Fiona Hall's piece 'Tender' is a collection of birds nests comprised solely of American dollar bills. In a changing world, money, has been crowned the saving grace. Even though the value fluctuates daily, and economic and financial turmoil plagues even first world countries. "The American dollar is the most desired currency in Third World countries, for those desperate for it, like birds scavenging for material to build their nests, the greenback provides shelter." Which is a direct effect of advances of capitalism, consuming everything from clean water to countries.
(Julie Ewington, Fiona Hall, Piper Press, p. 169)

The second piece 'Leaf & Litter' is a beautiful connection of botany, to todays ecological and cultural expansion. I think her style is more poetic than a historical piece and less blunt than the gore of pop art, its sort of classical like Darwin's first sketches of the Galapagos Islands. Hall said this of 'Leaf Litter' ,“Money doesn’t grow on trees–or does it? Plants have played a crucial role in the history of colonisation and the development of world economies. Many species have been responsible for the rapid growth of European power and wealth over the past five hundred years. Plants, and along with them people, have been shifted across oceans, battles have been waged over them, forests razed. But everything comes at a price, and now we are paying heavily for over-taxing the environment and for cultivating an ever-widening gap between rich and poor nations. Many of the once most plant resource-rich countries are now amongst the poorest on earth. Leaf Litter aligns the distribution of plant species with the distribution of monetary wealth.”

> _TASK TO CARRY OUT_
According to the provided text on Fiona Hall's work, what are the birds' nests in the piece 'Tender' made of?

> _DATA SECTION_
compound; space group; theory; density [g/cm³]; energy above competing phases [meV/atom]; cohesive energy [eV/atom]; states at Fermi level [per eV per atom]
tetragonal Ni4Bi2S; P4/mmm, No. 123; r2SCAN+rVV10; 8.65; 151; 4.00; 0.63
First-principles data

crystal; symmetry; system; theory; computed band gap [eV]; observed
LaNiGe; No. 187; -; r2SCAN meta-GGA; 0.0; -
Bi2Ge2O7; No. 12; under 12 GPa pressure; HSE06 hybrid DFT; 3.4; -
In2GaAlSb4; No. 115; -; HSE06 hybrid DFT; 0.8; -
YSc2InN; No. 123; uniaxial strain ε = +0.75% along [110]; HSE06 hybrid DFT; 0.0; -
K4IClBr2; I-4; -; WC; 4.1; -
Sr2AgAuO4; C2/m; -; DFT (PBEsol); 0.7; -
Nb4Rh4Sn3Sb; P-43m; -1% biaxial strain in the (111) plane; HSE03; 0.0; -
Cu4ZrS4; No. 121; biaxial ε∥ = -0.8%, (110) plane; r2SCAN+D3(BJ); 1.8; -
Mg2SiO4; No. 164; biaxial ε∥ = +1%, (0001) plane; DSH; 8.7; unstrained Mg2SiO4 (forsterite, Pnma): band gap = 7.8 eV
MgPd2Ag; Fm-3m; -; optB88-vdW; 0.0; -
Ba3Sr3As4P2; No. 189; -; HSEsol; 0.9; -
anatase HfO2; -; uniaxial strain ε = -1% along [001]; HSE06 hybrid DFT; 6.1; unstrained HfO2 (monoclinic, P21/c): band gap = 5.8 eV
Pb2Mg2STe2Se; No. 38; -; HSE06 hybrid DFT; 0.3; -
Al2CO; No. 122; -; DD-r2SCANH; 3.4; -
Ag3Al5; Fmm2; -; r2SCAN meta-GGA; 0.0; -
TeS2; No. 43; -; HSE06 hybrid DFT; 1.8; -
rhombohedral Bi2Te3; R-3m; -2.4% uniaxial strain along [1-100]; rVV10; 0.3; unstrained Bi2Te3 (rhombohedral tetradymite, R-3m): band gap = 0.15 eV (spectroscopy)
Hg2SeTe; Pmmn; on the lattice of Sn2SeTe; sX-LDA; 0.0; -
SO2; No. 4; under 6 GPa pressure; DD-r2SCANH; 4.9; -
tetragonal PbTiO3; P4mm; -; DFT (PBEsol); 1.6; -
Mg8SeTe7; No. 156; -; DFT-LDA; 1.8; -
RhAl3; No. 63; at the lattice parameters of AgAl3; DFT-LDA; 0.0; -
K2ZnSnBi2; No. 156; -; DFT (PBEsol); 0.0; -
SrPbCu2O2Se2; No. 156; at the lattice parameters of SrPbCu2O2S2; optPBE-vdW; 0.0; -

==

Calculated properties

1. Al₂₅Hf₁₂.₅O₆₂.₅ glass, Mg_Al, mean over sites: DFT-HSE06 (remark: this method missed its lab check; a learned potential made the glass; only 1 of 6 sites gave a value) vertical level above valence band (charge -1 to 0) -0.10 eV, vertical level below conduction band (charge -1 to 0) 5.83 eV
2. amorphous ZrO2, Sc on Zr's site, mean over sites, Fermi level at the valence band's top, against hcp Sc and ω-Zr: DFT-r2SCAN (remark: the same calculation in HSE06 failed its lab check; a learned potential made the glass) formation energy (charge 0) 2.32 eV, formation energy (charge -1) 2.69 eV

* * *

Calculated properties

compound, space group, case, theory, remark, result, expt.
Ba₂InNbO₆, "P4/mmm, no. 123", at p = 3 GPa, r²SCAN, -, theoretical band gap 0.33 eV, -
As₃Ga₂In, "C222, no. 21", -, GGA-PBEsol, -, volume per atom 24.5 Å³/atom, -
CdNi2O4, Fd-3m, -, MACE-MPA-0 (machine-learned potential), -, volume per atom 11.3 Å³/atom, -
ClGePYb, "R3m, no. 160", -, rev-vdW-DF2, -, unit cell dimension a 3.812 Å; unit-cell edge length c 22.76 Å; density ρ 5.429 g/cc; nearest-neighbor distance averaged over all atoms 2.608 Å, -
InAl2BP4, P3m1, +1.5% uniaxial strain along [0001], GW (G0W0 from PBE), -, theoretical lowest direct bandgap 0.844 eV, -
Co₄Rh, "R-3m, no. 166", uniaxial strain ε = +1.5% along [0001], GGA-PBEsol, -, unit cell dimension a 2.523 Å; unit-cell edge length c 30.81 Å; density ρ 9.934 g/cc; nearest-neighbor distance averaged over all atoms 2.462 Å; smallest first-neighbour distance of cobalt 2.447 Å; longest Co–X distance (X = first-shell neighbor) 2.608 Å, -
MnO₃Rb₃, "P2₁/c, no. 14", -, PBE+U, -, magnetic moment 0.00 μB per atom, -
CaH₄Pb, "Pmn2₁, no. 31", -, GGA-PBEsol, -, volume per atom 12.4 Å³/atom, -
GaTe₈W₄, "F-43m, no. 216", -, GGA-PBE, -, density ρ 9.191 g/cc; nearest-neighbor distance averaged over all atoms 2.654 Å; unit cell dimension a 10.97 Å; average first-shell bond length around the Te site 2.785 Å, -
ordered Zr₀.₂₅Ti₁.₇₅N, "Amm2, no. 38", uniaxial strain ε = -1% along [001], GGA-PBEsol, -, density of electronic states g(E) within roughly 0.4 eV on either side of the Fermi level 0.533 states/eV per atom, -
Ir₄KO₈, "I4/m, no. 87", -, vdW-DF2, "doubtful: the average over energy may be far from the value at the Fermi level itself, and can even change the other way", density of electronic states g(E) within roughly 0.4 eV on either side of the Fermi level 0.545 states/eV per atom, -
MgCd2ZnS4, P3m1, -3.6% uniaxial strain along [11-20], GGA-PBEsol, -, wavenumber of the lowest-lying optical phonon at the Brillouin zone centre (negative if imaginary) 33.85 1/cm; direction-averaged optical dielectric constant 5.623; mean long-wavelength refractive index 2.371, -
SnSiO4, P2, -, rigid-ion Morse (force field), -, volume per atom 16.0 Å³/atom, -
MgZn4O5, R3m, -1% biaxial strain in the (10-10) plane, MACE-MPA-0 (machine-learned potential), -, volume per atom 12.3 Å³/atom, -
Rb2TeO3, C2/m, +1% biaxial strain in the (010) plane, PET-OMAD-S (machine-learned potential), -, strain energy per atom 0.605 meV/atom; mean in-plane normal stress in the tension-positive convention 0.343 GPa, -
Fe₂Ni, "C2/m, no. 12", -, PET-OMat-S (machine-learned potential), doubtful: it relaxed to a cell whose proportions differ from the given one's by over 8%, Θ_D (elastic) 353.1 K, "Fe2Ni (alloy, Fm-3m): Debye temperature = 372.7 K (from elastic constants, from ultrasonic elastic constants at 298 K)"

> _WRITTEN RESPONSE_
American dollar bills